Operating revenues (a)
 $1,892  4,001  3,365  7,172
Purchases (b)
  3,168  5,693  5,650  10,092
Operating expenses and selling, general and administrative expenses (c)
  71  127  157  243
Net interest expense (d)
  20  19  39  40
 
 
(a) We sold natural gas to DCP Midstream, LLC and crude oil to the Malaysian Refining Company Sdn. Bhd. (MRC), among others, for processing and marketing. Natural gas liquids, solvents and petrochemical feedstocks were sold to Chevron Phillips Chemical Company LLC (CPChem), gas oil and hydrogen feedstocks were sold to Excel Paralubes and refined products were sold primarily to CFJ Properties and LUKOIL. Natural gas, crude oil, blendstock and other intermediate products were sold to WRB Refining LLC. In addition, we charged several of our affiliates including CPChem and Merey Sweeny, L.P. (MSLP) for the use of common facilities, such as steam generators, waste and water treaters, and warehouse facilities.
 
(b) We purchased refined products from WRB Refining. We purchased natural gas and natural gas liquids from DCP Midstream and CPChem for use in our refinery processes and other feedstocks from various affiliates.
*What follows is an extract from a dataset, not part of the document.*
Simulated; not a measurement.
{"formula": "Zr4Ni3Pd", "space_group": "Pmm2", "property": "orbital make-up of the electronic states", "method": {"name": "r²SCAN, with Löwdin's projections of the states", "program": "our DFT code", "known_error": "In our tests on 61 crystals, our DFT code and VASP agreed within 0.05 eV on a centre and 1 point on a share nine times in ten, but another choice of orbitals often changes a share by 10 to 60% of itself, and typically moves a centre by 0.1 eV, or by 0.3 for an early metal's d and 0.7 for a metal's p."}, "notes": ["Our DFT code projects the states on free atoms' orbitals, made orthogonal by Löwdin's method, and our own script averages over energy, so counts and shares are approximate.", "A shell's centre is the mean energy of the middle 80% of its filled states, over all its element's atoms, and its marks are the means around their 10% and 90% points. Its count includes its share of the bonds, so a formally empty shell has one too.", "Energies are from the Fermi level, and states are counted down to −12 eV, or −17 for Zr 4d. A shell may have gaps between its marks, so its centre is a mean and needn't be a level. Weight in a distant band can pull a mark far out, and the centre too.", "Densities of states are of both spins, and are converged to about 5%, except beside narrow peaks and in dips. Those at the Fermi level are averaged over about 0.1 eV, so beside a steep edge they take in its tail.", "The rest of the states lies in shells that aren't named, such as most elements' outer s, or in no orbital, as between the atoms. Most metals' empty p shells aren't projected on, so their neighbours' counts and shares take in part of that weight."], "values": {"filled_shells": {"Zr 4d": {"electrons_per_atom": 3.1, "centre_eV": -2.25, "lower_mark_eV": -4.5, "upper_mark_eV": -0.4}, "Ni 3d": {"electrons_per_atom": 8.8, "centre_eV": -2.35, "lower_mark_eV": -3.4, "upper_mark_eV": -1.5}, "Pd 4d": {"electrons_per_atom": 9.1, "centre_eV": -4.33, "lower_mark_eV": -5.1, "upper_mark_eV": -2.7}}, "states_at_the_fermi_level_per_eV_per_atom": 0.51, "mean_states_per_eV_per_atom_in_ranges_from_the_fermi_level": {"−1.5 to 0 eV": 0.7, "−0.3 to 0 eV": 0.66, "0 to 0.3 eV": 0.59, "0 to 1.5 eV": 0.98}, "shares_at_the_fermi_level_percent": {"Zr 4d": 60, "Ni 3d": 16, "Pd 4d": 2, "the rest": 22}, "states_at_the_fermi_level_per_eV_per_atom_of_its_element": {"Zr 4d": 0.62, "Ni 3d": 0.21, "Pd 4d": 0.092}}, "structure": {"cell": {"a": 3.298, "b": 4.128, "c": 10.112}, "sites": [["Zr", "1a", 0, 0, 0], ["Zr", "1b", 0, 0.5, 0.2909], ["Zr", "1c", 0.5, 0, 0.5057], ["Zr", "1d", 0.5, 0.5, 0.7736], ["Ni", "1a", 0, 0, 0.725], ["Ni", "1b", 0, 0.5, 0.561], ["Ni", "1c", 0.5, 0, 0.2353], ["Pd", "1d", 0.5, 0.5, 0.0604]], "relaxed_in": "r²SCAN", "starting_structure": "a calculated one from the Alexandria database"}, "ground_state": {"method": "r²SCAN", "program": "our DFT code", "energy_above_hull_meV_per_atom": 17, "magnetic_order": "none"}, "notes_on_the_results": {"notes": ["Within 1.5 eV of the Fermi level the density of states, per eV and atom and averaged over about 0.1 eV, is highest (1.42) at +0.55 eV. Within 1.5 eV of the Fermi level it is lowest (0.51) at the Fermi level."]}, "run_times": {"this_property": ["Our DFT code, r²SCAN single point with density of states (8 atoms, 396 k-points, 2,240-point k-mesh for the density of states): 62 s on 16 vCPUs (AMD EPYC)."]}}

We purchased crude oil from LUKOIL and refined products from MRC. We also paid fees to various pipeline equity companies for transporting finished refined products and natural gas, as well as a price upgrade to MSLP for heavy crude processing. We purchased base oils and fuel products from Excel Paralubes for use in our refinery and specialty businesses.
 
(c) We paid processing fees to various affiliates. Additionally, we paid crude oil transportation fees to pipeline equity companies.
 
(d) We paid and/or received interest to/from various affiliates, including FCCL Partnership. See Note 6—Investments, Loans and Long-Term Receivables, for additional information on loans to affiliated companies.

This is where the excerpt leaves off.